Even if you can't read the kanji for Shin Kiba, you'll sniff out its meaning of "new wood place" the moment you arrive. The Yurakucho subway line's terminus there in eastern Tokyo smells like a cedar closet. Inside the station, a display of Japanese carpentry — including beams featuring dovetail, mitered and tenon joints — plus the giant stone sumitsubo (carpenter's inkpot) outside drive home the local livelihood.

While the fragrance suggests forests and nature, the face of Shin Kiba is, for the most part, rows of huge metal storage sheds and impersonal high-rise offices. A hot wind picks up dirt from vacant lots as I head south like a newbie character in a computer game. At some point, I realize, I'll either have to knock on a warehouse door or, umm, log out.

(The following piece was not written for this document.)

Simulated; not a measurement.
{"formula": "Y6Rh2S", "space_group": "P2_1/c", "property": "Bader charges", "method": {"name": "r²SCAN, with Bader's analysis of the density", "program": "our DFT code", "known_error": "In our tests on over 100 crystals, our DFT code's and VASP's mean charges of an element differed by 0.01 e in the median, and by about 0.3 e at most, in perchlorates, where our DFT code's match a calculation with all the electrons."}, "notes": ["Sites are numbered by element in the order of the structure's list, and are given only where an element's atoms differ by 0.05 e or more.", "A Bader charge is not an oxidation state: in a salt it's usually smaller, and in an alloy it also counts how the atoms share the space.", "Our own script averages the atoms' charges, and gives any maximum of the density on a bond between two like atoms of a non-metal or metalloid to those atoms.", "Electrons between the atoms, as in an electride, count as an atom's unless the density has a maximum there."], "caution": "The crystal's structure or ground state is in some doubt; see the notes after the results.", "values": {"mean_charges_e": {"Y": 1.23, "Rh": -2.83, "S": -1.69}, "charges_of_unlike_sites_e": {"Y1": 1.27, "Y2": 1.06, "Y3": 1.34}, "mean_basin_volumes_Å3": {"Y": 21.5, "Rh": 39.6, "S": 25.8}}, "structure": {"cell": {"a": 6.57, "b": 7.139, "c": 11.687, "beta": 121.41}, "sites": [["Y", "4e", 0.1046, 0.0503, 0.2548], ["Y", "4e", 0.2559, 0.6691, 0.0756], ["Y", "4e", 0.4053, 0.1817, 0.0696], ["Rh", "4e", 0.314, 0.1108, 0.7688], ["S", "2a", 0, 0, 0]], "relaxed_in": "r²SCAN", "starting_structure": "a calculated one from the Alexandria database"}, "ground_state": {"method": "r²SCAN", "program": "our DFT code", "energy_above_hull_meV_per_atom": 60, "magnetic_order": "ferromagnetic", "kind_of_order_is_decided_in_this_method": false}, "notes_on_the_results": {"notes": ["The remaining notes are on the crystal's structure and ground state.", "The magnetic order is undecided, since the lowest states are too close to rank with confidence. DFT often gives a metal weak moments that the real one lacks, so this one's may not be real."]}, "run_times": {"this_property": ["Our DFT code, r²SCAN single point with Bader charges (18 atoms, 200 k-points, spin-polarised): 2.2 min on 16 vCPUs (Intel Xeon)."]}}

Ujihashi Baiten, a single-story office building, looks approachable. Inside, Hiroshi Makita, 81, tells me the company president is away, but shows me into his boss's office, proffers chilled Taiwanese tea and flips on the air conditioner. I try to ignore the stuffed penguin in a glass case as Makita explains how all the city's lumberyards were once located in Kiba. That was because, he tells me, after a huge fire in 1657 reduced them to ash, the Tokugawa Shogunate moved all timber commerce east across the Sumida River to the Fukagawa district. The idea was to keep building supplies in the booming city of Edo (present-day Tokyo) safe, yet near rivers and canals for ease of transport.